NAUGATUCK — Naugatuck is setting aside approximately 100 acres of land off Andrew Mountain Road for open space.
“We are conveying the state approximately 100 acres of land,” said borough attorney Ned Fitzpatrick during the Aug. 6 Board of Mayor and Burgesses meeting.
The borough purchased 146 acres of land on Andrew Mountain Road for $750,000 last year with the understanding that a portion of it would be used as open space for passive recreation.
Mayor Robert Mezzo said the conveyance to the state is not a conveyance of title or ownership, but rather the granting of a conservation easement.
This easement is an agreement that the property will not be used for anything other than passive recreation, Mezzo said.
Passive recreation means that that no permanent structure can be built on that land.
Mezzo said the land will still be accessible to hikers.
“Trails would be a logical part of the property in the future,” Mezzo said.
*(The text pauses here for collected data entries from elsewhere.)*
Computed values

formula, space group, system, method, remark, result, lab value
intermetallic BaSr4Mg, "P4/mmm, no. 123", -, HSE03, -, electronic density of states near the Fermi level (within about 0.4 eV) 1.142 states/eV per atom, -
ordered Ge0.25Si0.75, "P-6m2, no. 187", -, GFN1-xTB (tight binding), without LO-TO splitting, highest Γ-point phonon frequency 441 cm^-1, "Ge0.25Si0.75 (diamond-type random alloy, Fd-3m): highest zone-centre phonon = 502 cm⁻¹ (film, 300 K, Raman scattering)"
KScSe2 (potassium scandium selenide), "R-3m, no. 166", -, DFT-r2SCAN, -, εs 14, -
SrMg2F6, P-31m, -, PET-MAD-S 1.6+D3(BJ) (machine-learned potential), -, V/N 13 Å3/atom, -
NaCdP (sodium cadmium phosphide), "P6_3/mmc, no. 194", -, DFT-HSE06, -, calculated minimum direct energy gap 1.038 eV, -
NaBiW2O8, I-4, -, DFT-r2SCAN, -, lowest optical phonon frequency at Γ (imaginary shown as negative) 63.25 cm^-1; one-third of the trace of the high-frequency dielectric tensor 4.460; n∞ (orientational average) 2.112; optical birefringence (extraordinary minus ordinary) -0.061, -
intermetallic Mg3Pt2In, "P4/mmm, no. 123", -, DFT-HSE06, -, enthalpy of formation -0.7 eV/atom, -
RbBrF2, "P6_3/mmc, no. 194", +1% isotropic strain within the (0001) plane, DFT-r2SCAN, -, V/N 27 Å3/atom, -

Simulation summary

* SnF₂ [No. 136]: MACE-MPA-0 (machine-learned potential) (remark: doubtful) energy relative to the P212121 structure 91.38 meV/atom
* fluorite-type SiO₂: PET-OMAD-S (machine-learned potential) energy relative to the P212121 structure 1127 meV/atom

r2SCANh predicts that Ba8Zn7SnAs8F8 (space group I-4m2) has a mass density of 5.71 g/cm^3 and a formation energy with respect to competing phases of 49 meV/atom.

Simulation summary

compound  space group  method  calculated bandgap energy [eV]
monoclinic Be2 Mg1 Se3  No. 5  HSE06  3.66
trigonal AmCmO3  No. 156  HSE06  2.91
rhombohedral I3 Ir1 Te6  No. 167  HSE06  1.31
RuInGa2  P42/mnm  HSE06  0.00
monoclinic Ag1 I3 Zn1  No. 8  r²SCAN+rVV10  2.39
trigonal La1 Li1 S2  No. 156  HSE06  3.78
rhombohedral Cl3 Eu1 Tl1  No. 167  r²SCAN+rVV10  0.41
RbScSiO4  P31c  DD-r²SCANH with spin-orbit coupling  7.97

DFT results

r2SCAN+rVV10 gives triclinic Hg₃Cd₈FeTe₁₂ (space group #1) a G of 14 GPa and an E-modulus of 37 GPa.

r2SCAN+rVV10 predicts that cubic Hf₃ZrC₄ (space group #221) has a G of 192 GPa and an E-modulus of 456 GPa.

DFT-r2SCAN gives TlBiTe2 (space group R-3m) a G of 19 GPa and an E-modulus of 47 GPa.

DFT-r2SCAN predicts that cubic Zr₃TiAs₄ (space group #221) has a G of 69 GPa and an E-modulus of 173 GPa.

DFT-r2SCAN predicts that monoclinic Lu₁₂Ta₃ReO₂₈ (space group #5) has a G of 90 GPa and an E-modulus of 228 GPa.

DFT-r2SCAN predicts that ZrZnGa2 (space group P4/mmm) has a G of 72 GPa and an E-modulus of 178 GPa.

r2SCAN+rVV10 predicts that Pt3Ge4IrSe4 (space group P1) has a G of 61 GPa and an E-modulus of 160 GPa.

DFT-r2SCAN predicts that hexagonal LaAg₂Al₃ (space group #191) has a G of 52 GPa and an E-modulus of 131 GPa.

DFT-r2SCAN predicts that Mg4Ni (space group P4/nbm) has a G of 14 GPa and an E-modulus of 39 GPa.

DFT-r2SCAN predicts that cubic Sr₃Nb₄O₁₂ (space group #204) has a G of 105 GPa and an E-modulus of 265 GPa.

r2SCAN+rVV10 gives YAgSe2 (space group P212121) a G of 25 GPa and an E-modulus of 66 GPa.

DFT-r2SCAN predicts that La3BiCu2O8 (space group Amm2) has a G of 59 GPa and an E-modulus of 154 GPa.

r2SCAN+U gives monoclinic BaW₂O₆ (space group #12) a G of 32 GPa and an E-modulus of 87 GPa.

DFT-r2SCAN gives orthorhombic Cu₆InGe (space group #25) a G of 46 GPa and an E-modulus of 123 GPa.

r2SCAN+rVV10 predicts that trigonal Mg₂Al₂Se₄S (space group #164) has a G of 23 GPa and an E-modulus of 57 GPa.

r2SCAN+rVV10 gives tetragonal Sr₃Cu₂Sc₂O₅S₂ (space group #139) a G of 52 GPa and an E-modulus of 133 GPa.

| compound | symmetry | theory | remark | result |
|---|---|---|---|---|
| cubic WMo | No. 227 | r²SCAN | - | highest phonon frequency ω_max 257 cm-1; DOS-weighted average phonon frequency ωav 182 cm-1; Debye temp. (from avg. phonon frequency) 349 K; max. phononic bandgap width 0 cm-1; zero-point energy (ZPE) 33.9 meV per atom; mass-specific isochoric heat capacity at 298 K 0.167 J/(g K) |
| tetragonal MoO3 (molybdic anhydride) | No. 129 | r²SCAN | has imaginary modes; may be too low, without LO-TO splitting | highest phonon frequency ω_max 1046 cm-1 |
| trigonal Ba2H3I | No. 164 | r²SCAN | - | highest phonon frequency ω_max 949 cm-1; highest longitudinal-optic mode frequency at the Brillouin zone centre 949 cm-1; DOS-weighted average phonon frequency ωav 398 cm-1; Debye temp. (from avg. phonon frequency) 764 K; max. phononic bandgap width 315 cm-1; zero-point energy (ZPE) 74.0 meV per atom |
| MgTiN2 | Pnma | r²SCAN | - | highest phonon frequency ω_max 825 cm-1; highest longitudinal-optic mode frequency at the Brillouin zone centre 825 cm-1; DOS-weighted average phonon frequency ωav 427 cm-1; Debye temp. (from avg. phonon frequency) 819 K; max. phononic bandgap width 0 cm-1; zero-point energy (ZPE) 79.4 meV per atom |
| Mg6HfS8 | Fm-3m | r²SCAN | - | highest phonon frequency ω_max 384 cm-1; highest longitudinal-optic mode frequency at the Brillouin zone centre 384 cm-1; DOS-weighted average phonon frequency ωav 221 cm-1; Debye temp. (from avg. phonon frequency) 424 K; max. phononic bandgap width 0 cm-1; zero-point energy (ZPE) 41.1 meV per atom |
| BaZn2As2 | Fddd | r²SCAN+rVV10 | - | highest phonon frequency ω_max 238 cm-1; DOS-weighted average phonon frequency ωav 130 cm-1; Debye temp. (from avg. phonon frequency) 249 K; max. phononic bandgap width 0 cm-1; zero-point energy (ZPE) 24.1 meV per atom; mass-specific isochoric heat capacity at 298 K 0.287 J/(g K) |
| tetragonal Ag2CdO4 | No. 88 | r²SCAN | - | highest phonon frequency ω_max 648 cm-1; highest longitudinal-optic mode frequency at the Brillouin zone centre 648 cm-1; DOS-weighted average phonon frequency ωav 318 cm-1; Debye temp. (from avg. phonon frequency) 611 K; max. phononic bandgap width 46 cm-1; zero-point energy (ZPE) 59.2 meV per atom |
| Co2CrGa Heusler alloy | - | r²SCAN | - | highest phonon frequency ω_max 300 cm-1; DOS-weighted average phonon frequency ωav 212 cm-1; Debye temp. (from avg. phonon frequency) 407 K; max. phononic bandgap width 0 cm-1; zero-point energy (ZPE) 39.4 meV per atom; mass-specific isochoric heat capacity at 298 K 0.380 J/(g K) |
DFT results

compound; symmetry; system; theory; remark; atomic volume [Å³/atom]; lab value
HfSnO4; Pmn21; -; DFT-r2SCAN; -; 12.3; -
GdNiO2; P4/mmm; at 12 GPa; DFT-PBEsol; -; 10.8; -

Conveying this part of the land also has a financial benefit for the borough.
Last December the borough was informed that it would receive a $315,000 grant from the Department of Energy and Environmental Protection for conserving the land as open space.
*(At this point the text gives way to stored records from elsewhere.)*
DFT (r2SCAN) run on 1T-palladium ditelluride finished: atomic volume = 25 Å^3/atom; vs experimental value: volume = 23.90 Å³/atom (113 K, diffraction)
PBE+D3 run on rock salt lanthanum monotelluride (Fm3̄m, #225) finished: atomic volume = 33 Å^3/atom; vs experimental value: volume = 33.32 Å³/atom (diffraction)
r²SCAN-L run on α-Cd3P2 (P42/nmc) finished: atomic volume = 24 Å^3/atom; vs experimental value: Cd3P2 (Pn-3m): volume = 22.25 Å³/atom (diffraction)
r²SCAN+rVV10 run on gamma-silicon nitride (Fd3̄m, #227) finished: atomic volume = 8 Å^3/atom; vs experimental value: Si3N4 (P63/m): volume = 10.39 Å³/atom (150 K, diffraction)
revTPSS run on marcasite-type ruthenium diarsenide finished: atomic volume = 17 Å^3/atom; vs experimental value: volume = 16.61 Å³/atom (diffraction)
optB88-vdW run on PbVO₃Cl (Pnma, #62) finished: atomic volume = 16 Å^3/atom
hybrid DFT (HSE06) run on RhGa₃ (P4₂/mnm, #136) finished: atomic volume = 17 Å^3/atom; vs experimental value: RhGa3 (Cmc21): volume = 15.56 Å³/atom (diffraction)
vdW-DF-cx run on In2BP3O12 (P63/m) finished: atomic volume = 13 Å^3/atom; vs experimental value: volume = 12.42 Å³/atom (293 K, diffraction)
DFT-PBEsol run on Ga4SnS7 (Pc) finished: atomic volume = 23 Å^3/atom; vs experimental value: volume = 22.91 Å³/atom (293 K, diffraction)
DFT-PBEsol run on inverse spinel magnesium ferrite (Imma, #74) finished: atomic volume = 10 Å^3/atom; vs experimental value: MgFe2O4 (P4122): volume = 9.98 Å³/atom (diffraction)
BEEF-vdW run on CrBr3 (R-3) finished: atomic volume = 30 Å^3/atom; vs experimental value: volume = 25.74 Å³/atom (diffraction)
PBE0 run on GdCd₄O(BO₃)₃ (Cm, #8) finished: atomic volume = 12 Å^3/atom; vs experimental value: volume = 12.04 Å³/atom (293 K, diffraction)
Computed values

Q: What does MACE-MPA-0 (machine-learned potential) give for SrMg₄O₅ (C2/m)?
A: The atomic volume is 11.6 A^3/atom.

Q: What does DFT-PBEsol give for a neutral Sc-on-Mg antisite (ScMg) in MgLa₅Sc₂ (I4mm) (32-atom cell, from the pure elements)?
A: The energy of formation is 0.10 eV.

Q: What does PBEsol+SOC give for a neutral missing W atom (VW) in Mg₂CoWO₆ (R3) (40-atom cell)?
A: The net spin magnetisation per cell is 11.98 Bohr magnetons, the maximum atom-resolved spin moment is 2.573 Bohr magnetons and the highest atom-resolved orbital moment mL in absolute value is 0.176 Bohr magnetons.

Q: What does DFT-PBEsol give for a neutral Cu-on-Ga antisite (3-fold site) in Zr2Cu2Ga3 (P21/m) (28-atom cell)?
A: The near-Fermi-level density of states (DOS, window half-width ≈ 0.4 eV) is 0.500 states/eV per atom.

Task: estimate the DFT-PBEsol result for a substitutional Ag impurity at the Ni site (AgNi) in MgNiAu₆ (P4/mmm) (1 in 4).
Answer: near-Fermi-level density of states (DOS, window half-width ≈ 0.4 eV) 0.439 states/eV per atom

Task: estimate the DFT-r2SCAN result for the (110) face of Pd₃Te₂ (Cmcm) (14.8 Å film).
Answer: ⟨dNN⟩ 2.655 angstrom, geometric slab thickness excluding atomic radii 13.60 angstrom and shortest interatomic distance 2.558 angstrom

Task: estimate the DFT-PBEsol result for the (100) surface of Hf4TiC5 (I4/m) (14.4 Å film) (remark: doubtful).
Answer: near-Fermi-level density of states (DOS, window half-width ≈ 0.2 eV) 0.152 states/eV per atom

Task: estimate the vdW-DF result for TaRuP (Pnma).
Answer: near-Fermi-level density of states (DOS, window half-width ≈ 0.4 eV) 0.348 states/eV per atom

Q: What does SevenNet-0 (machine-learned potential) give for the (110) face of Ba₂Hf₃O₈ (C2/m) (5.7 Å film)?
A: The surface formation energy is 0.76 J/m².

Q: What does PBEsol+DMFT give for CoNi₂Cu₂ (P-3m1)?
A: The largest local d moment surviving at long times in the paramagnet is 0.987 Bohr magnetons, the max. d-shell μ_inst is 1.662 Bohr magnetons and the effective mass enhancement is 2.312.

Task: estimate the DFT-r2SCAN result for a substitutional Mo impurity at the Ta site (MoTa) in Heusler TaCo₂Al (1 in 8).
Answer: substitutional energy 0.95 eV

Q: What does DFT-HSE06 give for BaMg₂O₃ (Immm)?
A: The calculated widest DOS gap near the Fermi level EF is 4.736 eV and the calculated HOMO-LUMO gap is 4.736 eV.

Fitzpatrick said the state is holding the grant money while the borough finalizes the paperwork for the conveyance.
“We’re just trying to dot our Is and cross our Ts because we have to complete the application for the state grant,” Fitzpatrick said.
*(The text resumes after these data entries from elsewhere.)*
Computed values

the gas-phase dissociation TiF2(OH) → TiF(OH) + F by PBE0-D3(BJ)//ωB97X-D3(BJ) (remark: not checked against measurements) -> bond dissociation energy at 0 K 6.23 eV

Calculated properties

transition-state theory on optB88-vdW//r2SCAN+rVV10 (no better than guessing on published processes) gives the initial uptake of bis(acetylacetonato)dicarbonylruthenium after the inhibitor aniline (100 Pa; a layer with a one-molecule gap in each cell wherever it stays) on bare Ru(0001) versus amorphous SiO2 with 4.1 OH per nm² (precursor at 10 Pa) (remark: r2SCAN+rVV10 missed its lab check on sticking probabilities; first steps on ideal surfaces, not a film's selectivity; one patch of a glass that a learned potential made; the slab has a lower form; this approach missed its lab check on selectivity; uptake on Ru(0001) may be too high; uptake on SiO2 is rough) a log10 of the ratio of the uptake rate on Ru(0001) to that on SiO2 at 250 °C of 9.8 and a log10 of the ratio of the uptake rate on Ru(0001) to that on SiO2 at 350 °C of 8.8.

First-principles data

ordered Ge<sub>0.125</sub>Si<sub>0.875</sub>C [#6]
functional: DFT (r2SCAN)
computed band-gap energy: 2.62 eV

AcPtInSn<sub>2</sub> [#99]
functional: DFT (r2SCAN)
computed band-gap energy: 0.00 eV

RbOH [#62]
functional: DD-r2SCANH with spin-orbit coupling
computed band-gap energy: 7.63 eV

Na<sub>5</sub>AuO<sub>2</sub>Se [#123]
functional: hybrid DFT (HSE06)
computed band-gap energy: 2.79 eV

Compound & Symmetry & Case & Functional & Result & experiment \\
\hline
Sr$_{2}$NBr (strontium nitride bromide) & R3m & at the lattice parameters of Ca$_{2}$NBr & GW (G0W0@r²SCAN) & calculated band gap E$_{g}$ 2.97 eV & - \\
ZrHfSe$_{2}$Te$_{2}$ & P3m1 & - & rVV10 & mean atomic volume 28.7 Å3/atom & - \\
Pb3Mg2S3Se2 & R3m & - & GGA-PBEsol & calculated band gap E$_{g}$ 0.43 eV & - \\
3R-molybdenum(IV) selenide & - & +1.5% [11-20] uniaxial strain, lateral dimensions fixed & PET-OMAD-S+D3(BJ) (machine-learned potential) & min. optical phonon freq. at Γ (imag. as negative) 167.3 cm-1 & - \\
Cd$_{2}$MgO$_{3}$ & P-3m1 & - & PET-OMat-S (machine-learned potential) & mean atomic volume 12.3 Å3/atom & - \\
Hg$_{2}$Mg$_{2}$SSe$_{3}$ & P3m1 & - & HSE & min. optical phonon freq. at Γ (imag. as negative) 22.46 cm-1 & - \\
Bi$_{2}$Ca$_{3}$Ba$_{3}$SbH$_{3}$ & R32 & under an applied pressure of 8 GPa & MACE-MPA-0 (machine-learned potential) & mean atomic volume 24.7 Å3/atom & - \\
Sn$_{2}$GePb$_{2}$ & R-3m & - & HISS & calculated band gap E$_{g}$ 0.00 eV & - \\
Ag$_{3}$Au$_{2}$ & Immm & - & EAM (force field) & min. optical phonon freq. at Γ (imag. as negative) 47.63 cm-1 & - \\
CaNb$_{2}$O$_{6}$ (calcium metaniobate) & C2/m & - & LDA & mean atomic volume 13.4 Å3/atom & CaNb2O6 (Pbcn): volume = 12.41 Å³/atom (diffraction) \\
Ti$_{4}$CN$_{3}$ & I4/mmm & - & r²SCAN & D$_{calc}$ 5.288 g/cm³; average distance from each atom to its closest neighbor 2.107 Å; unit-cell edge length a 4.248 Å; unit-cell parameter c 8.542 Å; ⟨d⟩ from the Ti site to its 6 NNs 2.128 Å & - \\
Ti$_{4}$Si$_{3}$Ge & C2/m & - & LDA & electronic density of states near the Fermi level (within about 0.2 eV) 0.593 states/eV per atom & - \\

In 2010, 39 acres of land on Gunntown Road were designated as open space, ultimately becoming the Gunntown Nature Preserve.
Mezzo said the Gunntown property was marked as a passive use park through a deed restriction that was put on the land records rather than a conveyance to the state.
Mezzo said the borough chose to convey the land on Andrew Mountain Road to the state this time because it is a more permanent option.
The remaining 46 acres of property on Andrew Mountain Road is planned to be used for active recreation, such as athletic fields.
Mezzo said there are preliminary overlays of sports fields for the park, but no funding sources have been identified for the creation of the fields as of yet. There are no set site plans for any part of the park yet either, he said.
The Board of Mayor and Burgesses sent the plans for the conveyance of land to the Planning Commission for its approval. If the commission approves it, it will come back to the board for final approval.